Our conversation with Bill Broyles yesterday, both at the hotel and at dinner, got me thinking again about walls. A wall, inherently, is built to separate people, countries and cultures. The rhetoric is usually based around security, as people will argue that they need to be able to regulate who comes into their state. This sounds somewhat reasonable on paper, until you research it and learn that in fact that walls, historically, have not been effective for security purposes. As this article from the NYT explains, the results of walls for this base purpose are mixed. The most famous wall in history, The Great Wall of China, was largely ineffective, as people simply went around it. The Berlin Wall is an example of a wall that was effective at its stated purpose to separate Communist East Germany from Democratic West Germany in the aftermath of WWII, but today it is an infamous historic symbol, as it inflicted great pain upon people and families, and is a black mark upon German history. When you read through the numerous historical examples, you start to realize that the main purpose of many of these walls was not security.

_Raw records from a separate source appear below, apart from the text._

First-principles data

According to DFT (PBEsol), the (1 0 0) surface of RbNa2TaSe4 (space group I-42m, tetragonal) (thickness t = 11.3 Å) has a CBM depth below vacuum of 3.87 eV.
At the DFT (r2SCAN) level, InSbNb2O8 (space group C2, monoclinic) (remark: doubtful: the cell and its end members may not have kept one structure) shows an InNbO4–SbNbO4 mixing energy (C2/c endmembers as reference) of 22.42 meV/atom.
At the DFT (r2SCAN) level, a neutral Sb vacancy defect in Pd7InSb2 (space group I4/mmm, tetragonal) (30-atom supercell) shows a mean outward NN displacement Δr around the defect of -0.067 angstrom and a maximum change in position of a host atom of 0.161 angstrom.
At the DFT (PBEsol) level, Ag on the Mg site in MgAuF5 (space group P-1, triclinic) (1 in every 4 substituted) shows a net spin magnetic moment per cell of 1 μ_B and a maximum local spin moment of 0.533 μ_B.
According to sX-LDA, Fr3FeF6 (space group Fm-3m, cubic) has a magnetic moment per atom of 0.50 μ_B/atom.
According to hybrid DFT (HSE06), the (0 1 0) surface of SrWGaO5 (space group C2/c, monoclinic) (thickness t = 9.1 Å) has a calculated E_gap of 2.83 eV.
At the PET-OMat-S (machine-learned potential) level, Ru3Co2Cu (space group Amm2) shows a lowest optical-branch frequency at the BZ center (negative for an imaginary mode) of 96.45 1/cm.
According to hybrid DFT (HSE06), the (1 0 0) surface of TaNbSn (space group I4mm, tetragonal) (thickness t = 3.5 Å) has a calculated E_gap of 0.00 eV.
At the DFT (r2SCAN) level, Ge on the As site in In6P3As2Sb (space group P1, triclinic) (1 in every 6 substituted) shows a unit cell dimension a of 6.062 angstrom, a b of 7.455 angstrom, a c of 8.611 angstrom, an avg. dopant–NN distance (4 neighbors) of 2.596 angstrom and a volumetric strain based on volume per atom of 0.039 %.
At the DFT (r2SCAN) level, a neutral interstitial N atom in Mg8Rh2Au (space group P-1, triclinic) (33-atom supercell) shows a density of states within about 0.4 eV of the Fermi energy of 0.316 states/eV per atom.
At the DFT (r2SCAN) level, neutral antisite Ni on the Rh sublattice in Nb6RhNi (space group Pm-3, cubic) (32-atom supercell) shows a mean outward NN displacement Δr around the defect of -0.021 angstrom and a maximum change in position of a host atom of 0.023 angstrom.
According to DD-r²SCANH, Hg on the Cd site (next to 3 S and 1 Se) in Mg3Cd3S2Se4 (space group P3m1, trigonal) (1 in every 12 substituted) has a calculated largest energy gap near the Fermi level of 2.527 eV and a calculated energy of the lowest unoccupied state relative to the highest occupied state of 2.527 eV.
At the DFT (PBEsol) level, NbRuPt2 (space group P4/mmm, tetragonal) shows a unit cell dimension a of 3.846 angstrom and a c of 4.029 angstrom.
At the PET-OMAD-S (machine-learned potential) level, Te on the P site (9-fold site) in TiIrP (space group P31m, trigonal) (1 in every 9 substituted) shows a substitutional energy of 3.10 eV.
According to rMS-RPBEl, YRhSb (space group F-43m) has a density of states within about 0.4 eV of the Fermi energy of 0.893 states/eV per atom.
At the MACE-MPA-0 (machine-learned potential) level, Ni6Ge2Si (space group P-62m) shows a lowest optical-branch frequency at the BZ center (negative for an imaginary mode) of 100.2 1/cm.
At the HISS level, the (1 1 0) surface of Ti2NbC (space group C2/m, monoclinic) (thickness t = 10.3 Å) (remark: doubtful: it includes the strain energy of another functional's geometry) shows an E_surf of 2.46 J/m2.
According to hybrid DFT (HSE06), the (1 0 0) surface of ordered CdSn0.5Si0.5As2 (space group I-4, tetragonal) (thickness t = 12.0 Å) has a calculated E_gap of 1.27 eV.
At the hybrid DFT (HSE06) level, a neutral Br vacancy in a sheet of H3OBr (35-atom cell) (remark: doubtful) shows a CBM depth below vacuum of 2.87 eV.
At the optB88-vdW level, neutral antisite Ru on the As sublattice in ThCr2Si2-type BaRu2As2 (relative to the pure elements, supercell of 25 atoms) (remark: doubtful: it includes the strain energy of another functional's geometry) shows a defect formation enthalpy ΔHf of 3.55 eV.
According to DFT (r2SCAN), Ru on the Fe site in FeMnAl2 (space group P4/mmm, tetragonal) (1 in every 8 substituted) (remark: doubtful: the cells may be in different spin or electronic states, so their differences needn't come from the stated change) has a substitutional energy of -1.52 eV.
According to DFT (r2SCAN), Sc3RuCoAl3Ga (space group P-6, hexagonal) has a calculated E_gap of 0.00 eV.
According to MS0, RbHgBr3 (space group C2/m, monoclinic) (remark: doubtful: it includes the strain energy of another functional's geometry) has an E_f of -1.14 eV/atom.
According to vdW-DF2, the (110) surface of Nb4VMn5 (space group P4/mmm) (8.5 Å film) (remark: doubtful) has a WF of 4.81 eV.
At the LDA (VWN) level, MnFe2Si (space group Fm-3m, cubic) shows a density of states within about 0.4 eV of the Fermi energy of 0.878 states/eV per atom, a spin polarization around the Fermi energy of 79.42 % and a maximum local spin moment of 2.313 μ_B.
According to DFT (r2SCAN), CrP (space group I41md, tetragonal) has a density of states within about 0.2 eV of the Fermi energy of 0.873 states/eV per atom and a mean magnitude of the group velocity on the Fermi surface of 2.507 10⁵ m/s.
According to DFT (r2SCAN), the (001) surface of TiCoGa2 (space group Cmcm) (6.2 Å film) has a WF of 4.27 eV.
At the DFT (PBEsol) level, the (10-11) surface of Mg4Au2In (space group R-3m, rhombohedral) (thickness t = 11.9 Å) shows a WF of 3.80 eV.
At the BLYP level, CdSnPSb (space group Cc, monoclinic) shows a calculated energy of the lowest unoccupied state relative to the highest occupied state of 0.134 eV.
According to HSE06+D3, Ag2HfCl6 (space group P-31m, trigonal) has an average volume per atom of 26.3 Å³ per atom.
At the HSE06+SOC level, W on the In site (site 2 of 2) in gamma-InSe (1 in every 14 substituted) (remark: doubtful: the moment doesn't fit the electron count, so bands are partly filled on this k-mesh) shows a net spin magnetic moment per cell of 1.262 μ_B, a maximum local spin moment of 0.927 μ_B and a magnitude of the largest atomic orbital magnetic moment of 0.197 μ_B.
At the hybrid DFT (HSE06) level, the (10-10) surface of CaSb (space group P63/mmc, hexagonal) (thickness t = 8.2 Å) shows a calculated E_gap of 0.21 eV.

So if security is not the most common purpose of a wall, what is the true purpose of a wall? My theory is that a wall is more of a political symbol than it is a practical tool. It creates a physical separation that allows for people with nationalistic tendencies to feel safe, even if it does not actually increase their safety. In this way, it acts a lot like the TSA, as both perform “security theater” to give the illusion of increased security/effort without doing much to actually increase safety. We like to think that the extra steps created in the TSA security line or the extra regulations on what we can bring on planes make us safer, but all of this extra hassle does little to make us safer. In a similar vein, building a wall will do little to make us safer, but will make some people feel safer. Meanwhile, other people, such as Tohono O’odham will suffer the consequences, as it will be even more difficult for the American side to remain connected to the Mexican side of the nation. It is also just flat out insulting to people such as the Tohono O’odham, as the American government once again will be essentially telling them that they do not care about their way of life or their rights as the original shepherds of the land.
I, too, have been thinking about borders lately as they seem to have become quite a bit more than just markers of the boundaries between certain nations. Sometimes I wonder what the point of borders, and thus walls, is at all because they act to restrict people’s mobility as they seek different opportunities and to explore other cultures. Obviously, getting rid of borders is unreasonable, and a very simplistic, idealistic thought, but I know that I, and others, would like to be able to live in any country I choose without governmental restriction. But, alas, security issues and all that.